In one respect it is true Germany’s decision is irrevocable, namely in her intention to see peaceful, stable and thus tolerable conditions introduced on her eastern frontiers; also it is precisely here that Germany’s interests and desires correspond entirely with those of the Soviet Union. The two States are resolved to prevent problematic conditions arising between them which contain germs of internal unrest and thus also of external disorder and which might perhaps in any way unfavorable affect the relationship of these two great States with one another.
Germany and the Soviet Union have therefore clearly defined the boundaries of their own spheres of interest with the intention of being singly responsible for law and order and preventing everything which might cause injury to the other partner.

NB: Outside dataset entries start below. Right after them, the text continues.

Learned estimates of DFT results (not simulated directly)

## Cu$_7$Ga$_7$Mg$_{15}$S$_{29}$ [R3, #146]
ML-GW (G0W0@r2SCAN) results
estimated E$_{gap}$ with SO coupling: 2.66 eV

## NiSiO$_3$ (nickel metasilicate) [Pbca, #61]
ML-r2SCAN+U and HSE06 results
largest ω$_{LO}$ among the polar modes: 1144 cm-1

Co with P in solid solution (600 K) | ML-r2SCAN meta-GGA | Gibbs free energy of grain boundary segregation -0.87 eV
Ba₄SbAsO (I4mm), point defect Hᵢ, in the growth limit that most favours this defect | ML-r2SCAN+rVV10 with HSE06 band edges (remark: further charges may be stable) | defect formation energy at mid-gap 0.81 eV
glassy Si₀.₅₈B₀.₂₆La₀.₁₆O₁.₃N₀.₃₃ | ML-r2SCAN+rVV10 (remark: a learned potential made the glass) | mass density (ρ) 3.16 g/cm^3
La₃Cs₂Se₃S₃ (P6̄m2) | ML-r2SCAN+rVV10 | E_form -2.09 eV/atom
ordered Ga₀.₈₇₅Al₀.₁₂₅P (F4̄3m), point defect Mg_Ga, in the growth limit that most favours this defect | ML-r2SCAN with HSE06 band edges (remark: further charges may be stable) | defect formation energy at mid-gap 0.41 eV
glassy As₃₉Sb₃₂S₂₉ | ML-r2SCAN+D3 (remark: a learned potential made the glass) | estimated electronic gap not counting tail states 1.29 eV
germanium diselenide (GeSe₂) (P2₁/c), point defect Ge_Se | ML-HSE06 hybrid DFT (remark: further charges may be stable) | transition level ε(0/-1) measured from the VBM 1.77 eV
Zn₃Cu (P6₃/mmc), Zn/Cu site exchange, charge: 0 | ML-r2SCAN meta-GGA | formation energy of a close antisite pair 0.29 eV
ordered GeTe₀.₄S₁.₆ (P4/n), point defect Ga_Ge | ML-r2SCAN+rVV10 with HSE06 band edges (remark: further charges may be stable) | transition level ε(0/-1) measured from the VBM 0.63 eV
thorium nitride iodide (ThNI) (P4/nmm), point defect Nb_Th | ML-r2SCAN+rVV10 with HSE06 band edges (remark: further charges may be stable) | transition level ε(0/-1) measured from the VBM 3.33 eV
glassy HfO₂-MgO-SiO₂ (15 mol% MgO and 14 mol% SiO₂, balance HfO₂) | ML-r2SCAN+rVV10 (remark: a learned potential made the glass) | mass density (ρ) 7.84 g/cm^3
Ir₂SrO₅ (P6̄m2), point defect Va_Sr (q = 0), Sr-rich conditions | ML-r2SCAN meta-GGA | defect formation enthalpy ΔH_f 6.58 eV
SiGe₃/lanthanum oxide interface | ML-r2SCAN with hybrid band edges (remark: a learned potential made the glass; this method failed a lab check) | conduction-edge offset (La₂O₃ relative to SiGe₃) 2.43 eV
ordered LiI₀.₂₅Br₀.₇₅ (Pmn2₁) | ML-r2SCAN meta-GGA | E_form -1.63 eV/atom
Y₂Au/3C-SiC(110) interface | ML-r2SCAN with HSE06 band edges (remark: this method failed a lab check) | E_c − E_F at the interface 0.66 eV
AgAuS (Pnma), Ag migration by the vacancy mechanism, charge: 1, path: the easiest | ML-HSE06 on a learned potential's paths | E_mig 0.21 eV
Surrogate-model predictions for known or invented materials.

ML-r²SCAN with HSE06 band edges predicts that the ErSi–F-terminated diamond(110) interface (remark: this method failed a lab check; 4f levels left out) has an electron barrier of 0.72 eV.

ML-r²SCAN+rVV10 with HSE06 band edges gives the ML HfS₂/Ag(100) interface (remark: this method failed a lab check) an electron barrier of 0.25 eV.

ML-r²SCAN+rVV10 with HSE06 band edges predicts that Ir(111) on In2O3(11−20) (corundum structure) has an electron barrier of -0.07 eV.

ML-hybrid DFT (HSE06) predicts that C₁₀H₁₁ClO₄S (P2₁) has an electronic permittivity of 2.67.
- In0.3125Al0.6875As/In0.125Al0.875As0.625Sb0.375 on AlAs0.55Sb0.45(001): ML-HSE06 with spin–orbit coupling (remark: this method failed a lab check) VBM of In0.3125Al0.6875As relative to In0.125Al0.875As0.625Sb0.375 -0.3 eV
- CdS (000-1) covered by YIr2: ML-DFT (r2SCAN) interface energy -0.4 J/m^2
- Fe7Ga3In5Cr3Hf (P4/nmm): ML-DFT (r2SCAN) free-carrier plasma frequency 2.7 eV
- La2CuZnAl6 (P4mm): ML-DFT (r2SCAN) formation enthalpy -0.5 eV per atom
- Ca2B2O5 (dicalcium diborate) (P-1): ML-DFT (r2SCAN) effective mass of a hole (m*_h) 5 m₀
- SnAl2Pd3 (Cmcm): ML-DFT (r2SCAN) formation enthalpy -0.7 eV per atom
- melt-quenched amorphous Si-Sr-Al-Ca-O (cation ratio Si:Sr:Al:Ca = 75:11:9:5): ML-DFT (r2SCAN) (remark: a learned potential made the glass) ε_s 5.6
- W9Pt6ReFeHf (Cmmm): ML-DFT (r2SCAN) bulk modulus B 296 GPa
- IrFe3Y2 (R-3m): ML-DFT (r2SCAN) free-carrier plasma frequency 3.1 eV
- InH16C8O2Br2(0 1 0) surface (P-1), from the bulk band edges: ML-hybrid DFT (HSE06) valence band maximum below the vacuum level 6.3 eV
- ordered NiMo6Se3.2S4.8 (P1): ML-DFT (r2SCAN) estimated band gap E_g 0.0 eV
- GaIr2LaP (Amm2): ML-DFT (r2SCAN) estimated band gap E_g 0.0 eV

Estimates, from a fitted model

ML-estimated room-temperature thermal conductivity [W/(m K)]
VGeTe3 | 1.47
Ni3GeS5 | 3.34
ZrBr4 | 0.93
Sm0.1Y1.9Ru2O7 | 3.85
Zr5AlAs2 | 8.1
NiAs3 | 16.2
Ba3.94Ca0.06GdB3O10 | 1.51
TbEuS3 | 1.73
Ba3Sr15YAgTe20 | 1.10
Sr0.19Ca0.81F2 | 4.29
Ca2.95Fe0.05Al2Si3O12H0.28 | 6.0
Re3Te4F | 1.72
Sm3Lu5O12 | 3.49
Ag0.95Cu0.05InTe2 | 1.50
Sn2S3F2 | 1.60
BaCrAs2O7 | 2.38
CsNa2I3 | 0.67
K4CdI6 | 0.464
BiSnTe3 | 0.62
bromine monofluoride | 1.32
GaSiS3 | 2.85
EuGa3Pb5Se3O17 | 1.25
GdAgSO | 1.68
Ag3AsSe4 | 0.371
AgOScTe | 1.46
KTl2I3 | 0.342
Cr2Nb2O11 | 3.71
Ga3BiI12 | 0.491
MnGeSe3 | 2.78
SrZrMgO4 | 3.15
Pr3MgBi5 | 7.4
HoSc3B4O12 | 7.2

Output of a DFT surrogate for possibly hypothetical materials

Crystal  Space group  Case  Theory  Remark  Result
TlBF4  Pnma  -  ML-DFT-r2SCAN  -  shear modulus 5.7 GPa
(1-20) Cs2Ga2SnC3 surface  P1  -  ML-DFT-r2SCAN  -  surface energy 0.33 J/m²
Al0.625Ga0.375As0.8125P0.1875/GaAs0.6875P0.3125 heterostructure grown on GaAs(001)  -  -  ML-HSE06 with spin–orbit coupling  this method failed a lab check  hole barrier from the first layer into the second -0.34 eV
a-Zr–Ba–O–N (33.4 at.% Zr, 5.4 at.% Ba, 39.2 at.% O and 22 at.% N)  -  -  ML-r2SCAN+rVV10  a learned potential made the glass  formation energy -2.86 eV/atom
Cs2ZnCoF6  P21/c  -  ML-r2SCAN+U  -  formation energy -2.76 eV per atom
Co8WMo3Te16  P-4m2  -  ML-DFT-HSE06  -  estimated band gap 0.53 eV
InAlP2(110) covered by ZrPd3  -  -  ML-DFT-r2SCAN  -  interface energy 0.89 J/m²
amorphous SiO2–HfO2 dielectric stack incorporating a layer of Th–Sm–O with cation fractions of 75% Th and 25% Sm  -  -  ML-DFT-r2SCAN  a learned potential made the glass; this method failed a lab check; the HfO2 is largely crystalline  threshold shift -0.405 V
titanium (Ti)  P63/mmc  dilute Ga solute  ML-DFT-r2SCAN  -  heat of solution from its element -1.15 eV
amorphous SiO2/HfO2 with an oxide layer of 75% Pm and 25% Po  -  -  ML-DFT-r2SCAN  a learned potential made the glass; this method failed a lab check; the HfO2 is largely crystalline  threshold shift -0.757 V
YCoGe  P4/nmm  -  ML-DFT-r2SCAN  -  estimated band gap 0.00 eV
gallium antimonate (GaSbO4)  P2/c  Sb_{Ga}  ML-DD-RSH-CAM  further charges may be stable  transition level above valence band (0/-1) 4.99 eV
AuCr/a-SiO2  -  -  ML-DFT-r2SCAN  a learned potential made the glass  unrelaxed work of separation 0.29 J/m²
Mg3Sc6Pt10  P-3m1  -  ML-DFT-r2SCAN  -  formation energy -1.15 eV per atom
SrZrO3/PbZr0.75Hf0.25O3 heterostructure grown on SrZrO3(001)  -  -  an ML model of a dielectric-dependent hybrid with spin–orbit coupling  this method failed a lab check  hole barrier from the first layer into the second -1.24 eV
monolayer HfSe2 supported on Tl(0001)  -  -  ML-r2SCAN+rVV10  -  unrelaxed work of separation 0.55 J/m²
(11-24) TmTiB4 surface  P6/mmm  -  ML-DFT-r2SCAN  -  work function 3.59 eV
ScCuNiW  F-43m  -  ML-PBEsol with spin–orbit coupling  -  phonon-limited resistivity at 300 K 51 μΩ cm
Ba3Lu4O9  R3  -  ML-DFT-r2SCAN  -  electronic permittivity 4.02
Pt2Ge on 4H-SiC(0001)  -  -  ML-DFT-r2SCAN  -  interface energy 0.61 J/m²
Cs2SrGeO4  P21/m  O_{i}  ML-DD-RSH-CAM  further charges may be stable  transition level above valence band (0/-1) 4.45 eV
Lu6Ge4O17  P2/c  P on Ge's site, in the growth that favours it most  ML-r2SCAN with HSE06 band edges  further charges may be stable  formation energy with Fermi level in mid gap -0.33 eV
NiMoO4  P2/c  at 300 K  ML-r2SCAN+U  -  isotopically pure lattice thermal conductivity 8.3 W/(m K)
monolayer HfS2 on Ag(100)  -  -  ML-r2SCAN+rVV10 with HSE06 band edges  this method failed a lab check  electron barrier 0.25 eV
yttrium arsenate (YAsO4)  I41/a  -  ML-r2SCAN, quasi-harmonic to first order  -  mean linear thermal expansion at 300 K by r2SCAN 6.5 10⁻⁶/K
(107) Hf3Co2 surface  I4/mmm  -  ML-DFT-PBEsol  -  work function 3.96 eV
film of Pt2B(0001) [P63/mmc] on GdScO3(001) [Pnma]  -  -  ML-r2SCAN+rVV10  this method failed a lab check  work of separation 1.85 J/m²
(011) YSbO3 surface  P21/c  -  ML-DFT-r2SCAN  -  surface energy 0.51 J/m²
film of C(0001) [P63/mmc] on Nb2O5(100) [C2/c]  -  -  ML-r2SCAN+rVV10 with HSE06 band edges  this method failed a lab check  electron barrier 0.27 eV
Sr3Ta4O12F2  R-3m  -  ML-DFT-r2SCAN  -  hole mass 2.75 m_e
barium chromate (BaCrO4)  I41/a  V_{Cr}  ML-DFT-HSE06  further charges may be stable  transition level above valence band (0/-1) 3.43 eV
monolayer h-BN supported on NiSi2(111)  -  -  ML-r2SCAN+rVV10 with HSE06 band edges  this method failed a lab check  electron barrier 3.20 eV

# Output of a DFT surrogate for possibly hypothetical materials (not calculations)

Task: estimate the ML-r2SCAN result for AlGa7N8 (space group Cm).
Answer: largest shear piezoelectric strain coefficient 4 pC/N

Task: estimate the ML-r2SCAN+rVV10 and r2SCAN result for HgBeSe2 (space group P-4m2).
Answer: largest shear piezoelectric strain coefficient 10 pC/N

Q: What does ML-r2SCAN give for La2Sn2GeS8 (space group Cmc21)?
A: The largest shear piezoelectric strain coefficient is 30 pC/N.

Task: estimate the ML-r2SCAN+rVV10 and r2SCAN result for Al2CdCu2GeTe3S4 (space group Cm).
Answer: largest shear piezoelectric strain coefficient 6 pC/N

Task: estimate the ML-r2SCAN result for Y3TeO6(LaO3) (space group P63).
Answer: largest shear piezoelectric strain coefficient 5 pC/N

Task: estimate the ML-r2SCAN result for Mg3Gd4O9 (space group R3).
Answer: largest shear piezoelectric strain coefficient 11 pC/N

Q: What does ML-r2SCAN give for Zn2AlP5 (space group I-4)?
A: The largest shear piezoelectric strain coefficient is 1.2 pC/N.

Q: What does ML-r2SCAN+U and HSE06 give for In2TeSeI2F10 (space group Pm)?
A: The largest shear piezoelectric strain coefficient is 29 pC/N.

Q: What does ML-r2SCAN give for Mo7TiS16 (space group P1)?
A: The largest shear piezoelectric strain coefficient is 4 pC/N.

Task: estimate the ML-r2SCAN result for ordered Cd0.5Mg0.5S (space group I-42d).
Answer: largest shear piezoelectric strain coefficient 11 pC/N

Q: What does ML-r2SCAN give for Al2TlZnCuSiS5 (space group I-42m)?
A: The largest shear piezoelectric strain coefficient is 14 pC/N.

Q: What does ML-r2SCAN give for P2H12C3NO3 (space group R3)?
A: The largest shear piezoelectric strain coefficient is 12 pC/N.

Task: estimate the ML-r2SCAN result for ZnBeSe2 (space group Pna21).
Answer: largest shear piezoelectric strain coefficient 1.3 pC/N

Q: What does ML-r2SCAN give for SbScS3 (space group R3c)?
A: The largest shear piezoelectric strain coefficient is 50 pC/N.

Task: estimate the ML-r2SCAN result for TlClO3 (space group R3m).
Answer: largest shear piezoelectric strain coefficient 41 pC/N

Q: What does ML-r2SCAN give for CdBeS2 (space group Pna21)?
A: The largest shear piezoelectric strain coefficient is 5 pC/N.

Q: What does ML-r2SCAN give for Hf2O2(SO3) (space group P1)?
A: The largest shear piezoelectric strain coefficient is 13 pC/N.

Task: estimate the ML-r2SCAN and HSE06 result for Ba2ZnSe2F2 (space group P-4m2).
Answer: largest shear piezoelectric strain coefficient 1.2 pC/N

Q: What does ML-r2SCAN+rVV10 and r2SCAN give for Au3TaTe2Se2 (space group Cmm2)?
A: The largest shear piezoelectric strain coefficient is 10 pC/N.

Q: What does ML-r2SCAN+U+rVV10 and HSE06 give for C3H3MnLiO6 (space group P213)?
A: The largest shear piezoelectric strain coefficient is 12 pC/N.

Task: estimate the ML-r2SCAN result for Mg2OS (space group I-42d).
Answer: largest shear piezoelectric strain coefficient 13 pC/N

Task: estimate the ML-r2SCAN result for Cd2OSe (space group Cm).
Answer: largest shear piezoelectric strain coefficient 27 pC/N

Task: estimate the ML-r2SCAN result for PbYAsO5 (space group P31).
Answer: largest shear piezoelectric strain coefficient 8 pC/N

Q: What does ML-r2SCAN+U and HSE06 give for Pa4Al3FePt4O24 (space group I-4m2)?
A: The largest shear piezoelectric strain coefficient is 3.2 pC/N.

Predictions of a model fitted to DFT for possibly hypothetical materials

ML-r2SCAN+U and HSE06 run on LaFeSn₂O₇ (#14) finished: static dielectric constant = 16
ML-r2SCAN with HSE06 band edges run on H-terminated diamond (110) covered by PdSi (remark: this method failed a lab check) finished: barrier height ΦBn = 4.9 eV
ML-r2SCAN run on HfNi2Ga on CdSe(0001) finished: interface energy E_int = -0.1 J/m2
ML-r2SCAN run on a-(TiO₂)₀.₅₄₇(BaO)₀.₂₉₅(Al₂O₃)₀.₀₅₃(HfO₂)₀.₁₀₅ (remark: a learned potential made the glass) finished: low-frequency dielectric constant = 18
ML-r2SCAN run on Mo₃Ni/amorphous Al₂O₃ stack (remark: a learned potential made the glass) finished: work of separation W_sep without relaxation = 2.1 J/m2
ML-r2SCAN+rVV10 run on K₃CaSn₂Br₉(101) surface (#62) finished: surface formation energy = 0.2 J/m2
ML-r2SCAN+rVV10 run on YRaBiTeO₆(100) surface (#129) finished: ionisation energy = 4.4 eV
ML-r2SCAN run on crystalline Ti₃TaC₄/amorphous HfSiO₄ stack (remark: a learned potential made the glass; this method failed a lab check) finished: gate electrode EWF = 4.6 eV
ML-r2SCAN run on crystalline W₃AlN₄/amorphous HfSiO₄ stack (remark: a learned potential made the glass) finished: work of separation W_sep without relaxation = 1.3 J/m2
ML-r2SCAN run on LaPt₂Ga (#62) finished: formation enthalpy = -1.1 eV per atom
ML-r2SCAN run on Sc3RhB2 (P63/mmc), neutral B vacancy, B-rich finished: energy of formation = 1.2 eV
an ML model of a learned potential run on amorphous Si52Y33La15 oxide finished: mass per unit volume = 4.0 g/cc
ML-r2SCAN+rVV10 with HSE06 band edges run on Ir (001) deposited on WO₃ (1̄01) finished: barrier height ΦBn = 0.1 eV
ML-r2SCAN run on amorphous Co60Ni21Si19 (remark: a learned potential made the glass) finished: formation energy E_f = -0.1 eV per atom
ML-r2SCAN+rVV10 with HSE06 band edges run on single-layer PtSe₂ supported on Tl (101̄0) (remark: this method failed a lab check) finished: barrier height ΦBn = 0.6 eV
ML-r2SCAN+rVV10 with HSE06 band edges run on ordered MoSe₁.₅S₀.₅ (#156), iron incorporated on the molybdenum sublattice, under the most favorable growth conditions for the defect (remark: further charges may be stable) finished: E_form (EF at midgap) = 1.8 eV
an ML model of a dielectric-dependent hybrid with spin–orbit coupling run on SrGeO₃/PbSnO₃, strained to SrTiO₃ (001) (remark: this method failed a lab check) finished: VBO (first layer − the second layer) = -0.5 eV
ML-HSE06 run on ZrSAs₂ (#14) finished: estimated Eg = 0.2 eV
ML-r2SCAN and r2SCAN+rVV10 run on NiAs₂Se₆ (#5) finished: static dielectric constant = 17
ML-r2SCAN run on InGaP₂ (110) covered by YIn finished: interface energy E_int = -0.9 J/m2
ML-r2SCAN+rVV10 run on a-(HfO₂)₀.₅₆(SrO)₀.₁₉(SiO₂)₀.₁₃(ZrO₂)₀.₁₂ (remark: a learned potential made the glass) finished: density (d) = 7.0 g/cc
ML-r2SCAN run on LaTa3Nb2Ge3Ru6 (P63mc) finished: G-modulus = 91 GPa
an ML model of a dielectric-dependent hybrid with spin–orbit coupling run on β-Al0.75In0.25GaO3/β-Sc2O3 on β-In0.25Ga1.75O3(001) (remark: this method failed a lab check) finished: VBO (first layer − the second layer) = 0.0 eV
ML-r2SCAN+rVV10 with HSE06 band edges run on film of SiC₂N₄ (110) on Ca₂Ta₂O₇ (110) finished: VBO (film − the substrate) = -1.0 eV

Estimates, from a fitted model

# ML-estimated coefficient of thermal conductivity [W/(m K)]; ML-estimated formation enthalpy [eV/atom]; ML-estimated linear thermal expansion coefficient [ppm/K]; ML-estimated Young's modulus [GPa]; ML-estimated melting point [K]
Na$_2$B$_7$H$_5$O$_{14}$ is 1.86, -2.21, 23, 56, 750
Ga$_{0.65}$Sb$_{1.35}$Te$_3$ is 0.68, -0.24, 19, 45.2, 790
Ba3HfNb6O20 is 1.36, -3.14, 8, 156, 1800
CaGa$_3$Rh$_2$ (Cmcm, No. 63) is 23.1, -0.70, 13, 137, 1400
Co$_{0.06}$Cu$_{0.94}$SO$_4$ is 2.77, -1.35, 12, 85, 950
Ag$_3$Bi$_5$S$_9$ is 0.58, -0.30, 18, 48.7, 1000
CoP$_2$Se$_4$ is 3.99, -0.23, 15, 40.4, 790
Ag3AsSe4 is 0.371, -0.11, 12, 31.6, 820
Ba$_{1.26}$La$_{0.001}$F$_{1.74}$ is 16.1, -3.60, 25, 45.6, 1200
MgGeSb$_2$ is 6.5, -0.16, 5.3, 52, 770
MgGa4Se7 is 1.66, -0.91, 9, 54, 1300
manganese(I) fluoride is 5.6, -2.09, 15, 85, 1400
Co$_{3.93}$Fe$_{0.07}$Nb$_2$O$_9$ is 2.45, -2.05, 9, 148, 1700
Ca3Mg2Cd4Sb6 is 1.82, -0.61, 16, 60, 1200
AlCr$_2$V is 13.3, -0.17, 11, 225, 1700
PdAu$_2$ is 202, -0.09, 13, 111, 1400
CeOs$_4$N$_{12}$ is 15.0, 0.01, 5.7, 225, 1500
Li5RbSe3 is 2.54, -1.42, 29, 46.3, 1200
Cd$_{0.85}$Hg$_{0.15}$Se is 1.68, -0.65, 3.5, 43.5, 1400
Al$_9$CoIr$_3$Pd$_8$ is 30.6, -0.78, 12, 196, 1600
Si$_{2.75}$Ge$_{0.25}$N$_{3.71}$O$_{0.22}$ is 21.4, -1.27, 2.5, 289, 2100
Tm$_2$Tl is 9.0, -0.43, 15, 72, 1600
MnAsS$_3$ is 2.80, -0.53, 14, 47.8, 930
Al2Ga6Co21 is 20.3, -0.22, 13, 178, 1400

The aims and tasks which emerge from the collapse of the Polish State are, in so far as the German sphere of interest is concerned, roughly as follows:
1. Demarcation of the boundary for the Reich, which will do justice to historical, ethnographical, and economic facts.
2. Pacification of the whole territory by restoring a tolerable measure of peace and order.
3. Absolute guarantees of security not only as far as Reich territory is concerned but for the entire sphere of interest.
4. Reestablishment and reorganization of economic life and of trade and transport, involving development of culture and civilization.
5. As the most important task, however, to establish a new order of ethnographic conditions, that is to say, resettlement of nationalities in such a manner that the process ultimately results in the obtaining of better dividing lines than is the case at present. In this sense, however, it is not a case of the problem being restricted to this particular sphere, but of a task with far wider implications, for the east and south of Europe are to a large extent filled with splinters of the German nationality, whose existence they cannot maintain.
In their very existence lie the reason and cause for continual international disturbances. In this age of the principle of nationalities and of racial ideals, it is utopian to believe that members of a highly developed people can be assimilated without trouble.
It is therefore essential for a far-sighted ordering of the life of Europe that a resettlement should be undertaken here so as to remove at least part of the material for European conflict. Germany and the Union of Soviet Republics have come to an agreement to support each other in this matter.
The German Government will, therefore, never allow the residual Polish State of the future to become in any sense a disturbing factor for the Reich itself and still less a source of disturbance between the German Reich and Soviet Russia.
What then are the aims of the Reich Government as regards the adjustment of conditions within the territory to the west of the German-Soviet line of demarcation which has been recognized as Germany’s sphere of influence?
First, the creation of a Reich frontier which, as has already been emphasized, shall be in accordance with existing historical, ethnographical, and economic conditions.
Second, the disposition of the entire living space according to the various nationalities; that is to say, the solution of the problems affecting the minorities which concern not only this area but nearly all the States in the southeast of Europe.
Third, in this connection: An attempt to reach a solution and settlement of the Jewish problem.
Fourth, reconstruction of transport facilities and economic life in the interest of all those living in this area.
Fifth, a guarantee for the security of this entire territory, and sixth, formation of a Polish State so constituted and governed as to prevent its becoming once again either a hotbed of anti-German activity or a center of intrigue against Germany and Russia.